* [WHAT YOU ARE ASKED TO DO] According to the class session notes on common distributions, what does the binomial distribution result from counting?
Start of PROVIDED TEXT
WSU STAT 360 Autumn 2000
Class Session 5 Summary and Notes

Notes from September 29, 2000

The motivation for this particular class is to illustrate the source of common distributions. In Vining's book they seem to just fall from the sky onto our page. I wanted to illustrate how each is derived from another, and that they all build upon a few simple, but powerful ideas in probability.

The binomial distribution is our most basic one. It results from counting successes in Bernoulli trials. We can derive it by applying the rules of probability that govern independent events. There are other discrete distributions that result from counting events in other circumstances, but the binomial is the most important one for our purposes.
The Poisson distibution is the binomial distribution in the limit that the number of trials becomes infinite, and probability of success in each trial becomes infinitesimal, but their product remains a constant we can think of as the success rate.
End of PROVIDED TEXT
Start of GIVEN INFORMATION
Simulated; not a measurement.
{"formula": "SrLa3Ru", "space_group": "Pm-3m", "property": "relaxed structure and formation energy", "method": {"name": "r²SCAN", "program": "dft", "known_error": "On alloys and other crystals with few anions or none in our tests, it missed measured formation enthalpies by 0.05 eV per atom and volumes by 1.5% on average. Its competing phases and elements may have used any of our builds. Put on one zero, their energies agreed within 0.13 meV per atom in nine of ten, but about one magnetic run in fifty ended in another state."}, "notes": ["A learned potential took the relaxation's first steps, and DFT finished it. No distortion of lower symmetry was looked for, except any that an order of spins or orbitals brings, so the crystal may be unstable against one.", "The hull is built from a list of measured and predicted phases of these elements, in the same method. Most of those were relaxed by a learned potential and then loosely by DFT, which in a few left the potential's cell as it was.", "In our tests the cohesive energies of 22 transition metals missed by 0.4 eV per atom on average, and a compound carries its elements' errors in proportion.", "The states at the Fermi level are averaged over about 0.1 eV.", "The formation energy is relative to fcc Sr (ferromagnetic in r²SCAN, unlike the real metal; the moments lower that metal by about 8 meV per Sr atom), double hcp La and hcp Ru."], "structure": {"cell": {"a": 5.716}, "sites": [["Sr", "1a", 0, 0, 0], ["La", "3c", 0, 0.5, 0.5], ["Ru", "1b", 0.5, 0.5, 0.5]], "relaxed_in": "r²SCAN", "before_relaxation": {"source": "a calculated one from the Open Quantum Materials Database", "space_group": "Pm-3m", "cell": {"a": 5.711}, "sites": [["Sr", "1a", 0, 0, 0], ["La", "3c", 0, 0.5, 0.5], ["Ru", "1b", 0.5, 0.5, 0.5]]}}, "values": {"formation_energy_eV_per_atom": -0.152, "energy_above_hull_meV_per_atom": 65, "cohesive_energy_eV_per_atom": 4.13, "band_gap_eV": 0.0, "states_at_fermi_level_per_eV_per_atom": 0.8, "unenhanced_sommerfeld_coefficient_mJ_per_K2_per_mol_of_atoms": 1.88, "density_g_per_cm3": 5.38, "volume_Å3_per_atom": 37.35, "magnetic_order": "none", "dimensions_of_bonding": 3, "is_polar": false, "nearest_neighbours_Å": {"La–Ru": 2.86, "Sr–La": 4.04}, "neighbours": {"Sr": "12 La at 4.04 Å [cuboctahedron]", "La": "2 Ru at 2.86 Å (180° apart), 4 Sr at 4.04 Å and 8 La at 4.04 Å", "Ru": "6 La at 2.86 Å [octahedron]"}, "lowest_mixture_of_other_formulas": [{"formula": "La4Ru", "space_group": "I4_1/amd", "share_of_atoms": 0.5, "formation_energy_eV_per_atom": -0.244, "structure_is_from": "Alexandria"}, {"formula": "La2Ru", "space_group": "Pnma", "share_of_atoms": 0.3, "formation_energy_eV_per_atom": -0.319, "structure_is_from": "OQMD"}, {"formula": "Sr", "share_of_atoms": 0.2}], "energy_above_that_mixture_meV_per_atom": 65}, "notes_on_the_results": {"notes": ["Another structure of this formula, one from Alexandria in space group Cmmm, lies 11 meV per atom below the crystal. That structure has a formation energy of −0.163 eV per atom and 38.0 Å³ per atom, and is listed with 10 atoms in its primitive cell. On its own mesh of k-points, that structure's gap is zero in r²SCAN.", "No lower state came from starting with parallel spins."]}, "run_times": {"relaxation_and_ground_state": ["The learned potential PET-MAD, first guess at the structure, which DFT may not use (5 atoms): 11 s on 4 vCPUs (AMD EPYC).", "r²SCAN single point, 4 runs (5 atoms): from 5 s (256 k-points, light settings) to 15 s (256 k-points, spin-polarised, light settings) on 4 vCPUs, summing to 36 s.", "r²SCAN relaxation, 2 runs (5 atoms, 4 steps): 11 s (500 k-points) and 17 s (256 k-points) on 4 vCPUs.", "r²SCAN single point with band energies (5 atoms, 256 k-points, bands at 55 k-points): 16 s on 4 vCPUs (Intel Xeon).", "Together these used 6.1 vCPU-minutes."]}}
End of GIVEN INFORMATION
* [RESULT] Successes in Bernoulli trials.